▶ What needs to be done
From the email below about SGML comments, list every labeled header field (a label followed by a colon) that stands between the subject line and the message body, giving each label with its value.

--- Text provided Enclosed Below ---

W3C home > Mailing lists > Public > www-validator@w3.org > January 2007

Re: Some bug report on markup-validator

From: Rui del-Negro <w3validator@dvd-hq.info>
Date: Tue, 23 Jan 2007 23:14:56 -0000
To: www-validator@w3.org
Message-ID: <op.tmmqu6jejf0k3w@bigbang>

>> David Håsäther <hasather@gmail.com> wrote:
>>
>> Making such a common character sequence (--), which is often used as
>> an ASCII alternative to a "long dash", illegal inside comments  
>> definitely doesn't help.
>
> The reason for this is that in SGML, a comment _declaration_ can contain  
> more than one comment (actually, zero or more).
>
> Example:
>
>    <!-- inside the first comment  --
>      -- inside the second comment -->

And how is that useful? What else would exist _outside_ the comments (but  
still _inside_ the comment declaration)?

If a "comment declaration" was defined as a single block (starting with  
<!-- and ending with -->), the example you gave would look and function in  
the same way, but any number of dashes would be perfectly legal at any  
point inside the comment, as long as they weren't immediately followed by  
">".

And regardless of the (lack of) benefits from allowing "multiple comments  
inside one comment declaration", "--" is still a very poorly picked  
sequence, because it's something commonly used in "human" text, not just  
as a replacement for a long dash, but also as a separator (ex., it's  
common to see comments in C / PHP / etc. that look like this: "//  
--------------------"). But you can't do the same in SGML (unless you make  
sure the number of dashes is a multiple of four).

Finally, using exactly the same sequence to _start_ and _end_ a comment  
("--" in both cases) seems like another shot in the foot.

I'm not saying that's not the way SGML behaves, I'm just saying it's a  
stupid way to behave, for the three reasons mentioned above.

I can't say it's ever caused me any problems (I rarely use HTML comment  
blocks; most of my pages are generated by some script, so I put the  
comments there), but Jiku's example is a glaring one. If you have, in your  
code, a link (or any reference) to "http://i--i.com/", you can't comment  
out that section of the markup. The same goes for any text where that  
sequence (--) appears as part of the actual page. You comment out a  
section (to see what the page looks like without it), and you've just  
created invalid code.

I remember that back in the late 90s there were some initiatives to  
correct this in XML, and I had assumed that (in XHTML), everything between  
<!-- and --> was assumed to be part of one comment. Guess not.

--- End of Enclosed Text provided ---
--- Data Enclosed Below ---

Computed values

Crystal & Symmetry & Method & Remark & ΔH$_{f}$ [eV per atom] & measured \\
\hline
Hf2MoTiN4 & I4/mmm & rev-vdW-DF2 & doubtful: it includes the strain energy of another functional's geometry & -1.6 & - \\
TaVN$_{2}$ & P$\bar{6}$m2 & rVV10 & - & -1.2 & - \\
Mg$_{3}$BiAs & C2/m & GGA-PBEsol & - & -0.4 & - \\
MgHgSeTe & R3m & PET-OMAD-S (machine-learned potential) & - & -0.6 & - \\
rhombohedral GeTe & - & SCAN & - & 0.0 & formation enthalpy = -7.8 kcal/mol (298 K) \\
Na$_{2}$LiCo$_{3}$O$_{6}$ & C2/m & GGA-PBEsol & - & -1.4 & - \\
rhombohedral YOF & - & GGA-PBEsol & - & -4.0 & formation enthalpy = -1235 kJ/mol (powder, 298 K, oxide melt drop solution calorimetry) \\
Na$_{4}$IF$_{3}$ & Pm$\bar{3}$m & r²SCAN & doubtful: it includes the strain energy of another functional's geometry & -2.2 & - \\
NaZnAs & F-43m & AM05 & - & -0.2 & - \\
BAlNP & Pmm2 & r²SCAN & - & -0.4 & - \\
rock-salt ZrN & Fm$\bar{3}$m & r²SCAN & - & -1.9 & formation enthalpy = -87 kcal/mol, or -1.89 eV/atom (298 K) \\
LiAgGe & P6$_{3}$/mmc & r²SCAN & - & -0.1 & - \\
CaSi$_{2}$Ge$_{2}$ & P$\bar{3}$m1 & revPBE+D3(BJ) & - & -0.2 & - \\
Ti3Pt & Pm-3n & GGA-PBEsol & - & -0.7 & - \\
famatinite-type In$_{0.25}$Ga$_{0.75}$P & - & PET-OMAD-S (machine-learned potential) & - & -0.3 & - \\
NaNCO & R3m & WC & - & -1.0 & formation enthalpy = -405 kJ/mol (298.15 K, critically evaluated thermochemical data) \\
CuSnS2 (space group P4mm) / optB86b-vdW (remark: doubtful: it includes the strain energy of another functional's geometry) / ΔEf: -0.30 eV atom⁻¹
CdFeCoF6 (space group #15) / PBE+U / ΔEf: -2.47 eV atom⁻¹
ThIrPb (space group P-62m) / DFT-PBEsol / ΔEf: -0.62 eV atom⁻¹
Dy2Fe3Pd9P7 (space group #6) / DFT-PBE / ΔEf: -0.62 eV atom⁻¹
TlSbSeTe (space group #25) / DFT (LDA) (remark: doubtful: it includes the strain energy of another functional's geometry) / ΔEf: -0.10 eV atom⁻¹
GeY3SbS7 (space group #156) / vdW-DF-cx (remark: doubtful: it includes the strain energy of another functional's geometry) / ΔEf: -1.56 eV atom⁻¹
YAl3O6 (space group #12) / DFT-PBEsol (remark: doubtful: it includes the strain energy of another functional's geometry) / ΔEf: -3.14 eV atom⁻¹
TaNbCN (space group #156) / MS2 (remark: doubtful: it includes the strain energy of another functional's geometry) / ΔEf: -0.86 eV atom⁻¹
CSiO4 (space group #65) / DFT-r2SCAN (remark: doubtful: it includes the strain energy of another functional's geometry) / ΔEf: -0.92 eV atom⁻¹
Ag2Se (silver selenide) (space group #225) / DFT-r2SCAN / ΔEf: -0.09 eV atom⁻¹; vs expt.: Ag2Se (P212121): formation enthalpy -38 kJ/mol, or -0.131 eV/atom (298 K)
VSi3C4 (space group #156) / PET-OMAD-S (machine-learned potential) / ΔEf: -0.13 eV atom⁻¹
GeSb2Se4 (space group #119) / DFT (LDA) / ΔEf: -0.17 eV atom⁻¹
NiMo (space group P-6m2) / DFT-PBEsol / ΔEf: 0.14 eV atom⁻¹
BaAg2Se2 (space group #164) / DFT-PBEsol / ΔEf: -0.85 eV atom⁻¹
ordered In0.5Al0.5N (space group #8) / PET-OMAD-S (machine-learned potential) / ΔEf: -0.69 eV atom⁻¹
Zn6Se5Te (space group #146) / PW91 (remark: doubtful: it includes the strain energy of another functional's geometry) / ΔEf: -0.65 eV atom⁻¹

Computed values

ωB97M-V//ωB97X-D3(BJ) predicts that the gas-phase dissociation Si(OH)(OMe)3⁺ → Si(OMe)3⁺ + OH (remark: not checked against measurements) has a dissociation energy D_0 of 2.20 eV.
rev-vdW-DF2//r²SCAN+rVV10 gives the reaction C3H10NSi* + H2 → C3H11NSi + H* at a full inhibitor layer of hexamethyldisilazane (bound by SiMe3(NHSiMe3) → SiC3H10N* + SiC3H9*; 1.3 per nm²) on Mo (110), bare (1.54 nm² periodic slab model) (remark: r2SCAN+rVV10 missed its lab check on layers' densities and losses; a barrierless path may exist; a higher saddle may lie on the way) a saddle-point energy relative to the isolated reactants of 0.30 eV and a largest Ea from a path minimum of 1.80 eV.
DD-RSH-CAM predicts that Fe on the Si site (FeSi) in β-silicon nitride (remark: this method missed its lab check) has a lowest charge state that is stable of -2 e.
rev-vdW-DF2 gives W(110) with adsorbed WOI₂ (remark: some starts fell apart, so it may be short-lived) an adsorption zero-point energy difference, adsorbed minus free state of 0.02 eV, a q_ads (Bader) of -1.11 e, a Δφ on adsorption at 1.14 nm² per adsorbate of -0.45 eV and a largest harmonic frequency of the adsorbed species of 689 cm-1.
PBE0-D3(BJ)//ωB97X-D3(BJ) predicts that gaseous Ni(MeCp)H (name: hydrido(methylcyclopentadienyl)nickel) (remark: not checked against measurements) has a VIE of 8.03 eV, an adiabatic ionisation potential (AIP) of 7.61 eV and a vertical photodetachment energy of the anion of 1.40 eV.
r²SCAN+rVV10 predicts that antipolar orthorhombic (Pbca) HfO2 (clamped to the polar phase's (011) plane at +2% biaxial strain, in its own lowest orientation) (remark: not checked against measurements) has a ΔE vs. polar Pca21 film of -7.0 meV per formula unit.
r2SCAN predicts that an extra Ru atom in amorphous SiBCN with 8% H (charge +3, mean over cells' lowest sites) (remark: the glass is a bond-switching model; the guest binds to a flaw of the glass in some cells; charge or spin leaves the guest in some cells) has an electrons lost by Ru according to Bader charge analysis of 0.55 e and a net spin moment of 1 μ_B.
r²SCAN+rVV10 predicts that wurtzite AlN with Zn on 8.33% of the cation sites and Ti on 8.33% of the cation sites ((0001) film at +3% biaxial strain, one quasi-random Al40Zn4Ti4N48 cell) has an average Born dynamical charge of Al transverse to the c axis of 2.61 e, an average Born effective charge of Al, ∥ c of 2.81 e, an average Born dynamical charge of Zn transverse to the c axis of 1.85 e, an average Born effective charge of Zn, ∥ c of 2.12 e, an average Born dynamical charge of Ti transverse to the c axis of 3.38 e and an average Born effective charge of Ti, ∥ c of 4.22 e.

--- End of Enclosed Data ---

▶ Answer below
- From: Rui del-Negro <w3validator@dvd-hq.info>
- Date: Tue, 23 Jan 2007 23:14:56 -0000
- To: www-validator@w3.org
- Message-ID: <op.tmmqu6jejf0k3w@bigbang>